The river is expected to crest 24 hours earlier than expected, and rise to just 7 inches shy of the 1934 record, 48.7 feet, the newspaper reported.

Elsewhere across the flood-taunted territory tonight:

>> Some Kentucky residents upstream returned to their homes Saturday, optimistic the levees would hold and that they had seen the worst of the flooding. In the small town of Hickman, Ky., officials and volunteers spent nearly two weeks piling sandbags on top of each other to shore up the 17-mile levee, preparing for a disaster of historic proportion. About 75 residents were told to flee town and waited anxiously for days to see just how bad the flooding would be. The levee held.

Downstream, though, there was danger, in places like Memphis, the Mississippi Delta and Louisiana. In Arkansas, authorities recovered the body of a man who drove around barricades earlier in the week and was swept away by floodwaters when he tried to walk out.

Memphis Mayor A C Wharton warned residents in low-lying areas to evacuate, and nearby, Shelby Mayor Mark Luttrell said the community was “facing what could be a large-scale disaster.”

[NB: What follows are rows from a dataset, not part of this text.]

Computed values

Crystal & System & Functional & Remark & ε(+2/+1) − E$_{VBM}$ (monoclinic ZrO$_2$) [eV] \\
\hline
an O vacancy near the interface of monoclinic ZrO2(001) on amorphous SiO2 & 1.5 Å into the monoclinic ZrO2 from interface 1, at a site bonded to 3 Zr & r²SCAN & one site in one model; includes a wider rearrangement of the stack; the same calculation in HSE06 missed its lab check & 2.66 \\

Simulation summary

| Crystal | Symmetry | Case | Theory | Smallest-magnitude principal component of the carbon-13 HFC tensor [MHz] | Intermediate-magnitude principal value of the ¹³C hyperfine tensor [MHz] | ¹³C hyperfine tensor eigenvalue with the largest absolute value [MHz] | Core-polarization correction to the ¹³C Fermi-contact hyperfine coupling [MHz] |
|---|---|---|---|---|---|---|---|
| 3C-SiC | - | (V_{C} + V_{Si}) complex, 3C polytype, charge -1, spin 1/2, about Cs symmetry, nucleus: C with 4 Si at 1.88 to 1.91 Å, 2.94 Å from the atom with the most spin | HSE | 11.9 | 12.2 | 22.1 | -3.21 |
| C | Fd-3m | point defect F_{C}, charge +2, spin 1/2, about C3v symmetry, nucleus: C with 4 C at 1.53 to 1.55 Å, 2.53 Å from the atom with the most spin, mean of 3 alike, the higher in isotropic coupling's size of 2 such | HSE | 8.91 | 9.91 | 11.9 | -0.23 |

Crystal; Space group; Case; Theory; Remark; Magnetic moment per atom [Bohr magnetons per atom]
BaCoC2O6; R-3m, #166; -; r²SCAN-L; -; 0.30
TaNb2MoCo8; P3m1, #156; -; HISS; doubtful: the cell isn't fully relaxed; 1.65
Fe2Pd12ZnHg; I4/mmm, #139; spins ferromagnetic; GGA-PBEsol; -; 0.52
Mn5Co6Si; Immm, #71; +4.5% biaxial strain in the (001) plane, other dimensions held; GGA-PBEsol; -; 1.75
Rh3Ni2; R-3m, #166; -; r²SCAN; -; 0.50
FeIn2; Fddd, #70; on the lattice of OsIn2; r²SCAN; -; 0.76
TiN; P-6m2, #187; -; HSE06; -; 0.47
MnCu4Hg5; P4/mmm, #123; -1.2% biaxial strain in the (001) plane; GGA-PBEsol; -; 0.37
Ta3Nb2CrC6; P3m1, #156; -3% uniaxial strain along [1-100]; LDA; -; 0.12
CeYCu4In2; P4/mmm, #123; -; GGA-PBEsol; doubtful; 0.04
2H-VS2; -; -; rev-vdW-DF2; -; 0.25
Fe3Co2; P-3m1, #164; -; LDA; -; 2.20
SrFeBi2O6; R3; +3% uniaxial strain along [0001], other dimensions held; MS1; -; 0.40
Rb2CuNiF6; Fm-3m, #225; -; GGA-PBEsol; -; 0.10
FePt4Zn; P4/mmm, #123; -4.5% biaxial strain in the (001) plane; SCAN+rVV10; -; 0.60
Mn4CoAl5; P4/mmm, #123; -0.5% biaxial strain in the (001) plane; WC; -; 0.94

First-principles data

crystal	symmetry	theory	lattice constant a [Å]	lattice constant b [Å]	lattice constant c [Å]	density [g/cm³]	mean distance to the nearest neighbour [Å]	β of the conventional cell [°]
Hf2Zr2Se5Te3	Pm	PBE+D3(BJ)	9.098	3.768	9.105	7.012	2.717	92.05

DFT results

We ran r2SCAN ΔSCF on a Ga atom (neighbours O at 1.87, 1.87 and 1.91 Å; H at 1.51 Å; nearest metal In at 2.96 Å; 1.51 Å from the defect) at an O vacancy holding one H (charge -1; as H on metal; the missing O was bonded to 2 In and 1 Ga; nearest metals Zn at 1.7 Å, In at 2.0 Å, In at 2.5 Å, Zn at 3.0 Å and Ga at 3.5 Å) in amorphous InGaZnO4 (cooled at 270 K/ps) (remark: not checked against measurements; a learned potential made the glass; it may ionize in a larger cell; metals trap two of the electrons, and in HSE06 such forms are almost never as stable as charge +1; without the cell's charged background, about 0.2 eV higher per unit of positive charge) and found that its core-electron binding energy shift ΔCEBE of Ga 2p from the Ga mean in the defect-free film is -0.16 eV.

>> Officials in Louisiana warned residents that even if a key spillway northwest of Baton Rouge was opened, residents could expect water 5- to 25-feet deep over seven parishes. Some of Louisiana’s most valuable farmland is expected to be inundated with water.

A separate spillway northwest of New Orleans was to be opened Monday, helping ease the pressure on levees there, and inmates were set to be evacuated the same day from the state prison in Angola.

>> To the north in Arkansas, a portion of Interstate 40 remained closed, causing traffic, and the road might not be reopened until Tuesday.

“It is pretty much a nightmare,” said Arkansas State Highway and Transportation Department spokesman Glenn Bolick. “You’re taking 35,000 vehicles a day from a heavily traveled interstate and putting them onto a two-lane highway. It’s not an ideal situation.”

Corps’ cause

Since the Great Mississippi Flood of 1927, a disaster that killed hundreds, Congress has made protecting the cities on the lower Mississippi a priority. The Army Corps of Engineers has spent $13 billion to fortify cities with floodwalls and carve out overflow basins and ponds — a departure from the “levees-only” strategy that led to the 1927 disaster.

The corps also straightened out sections of the river that used to meander and pool perilously. As a result, the Mississippi flows into the Gulf of Mexico faster, and water presses against the levees for shorter periods.

More than 4 million people live in 63 counties and parishes adjacent to the Mississippi and Atchafalaya rivers from Cairo, Illinois south to the Gulf of Mexico, down from 4.1 million in 2000, according to a census analysis by The Associated Press.

It’s about twice as many people who lived in the region before the 1927 and 1937 floods.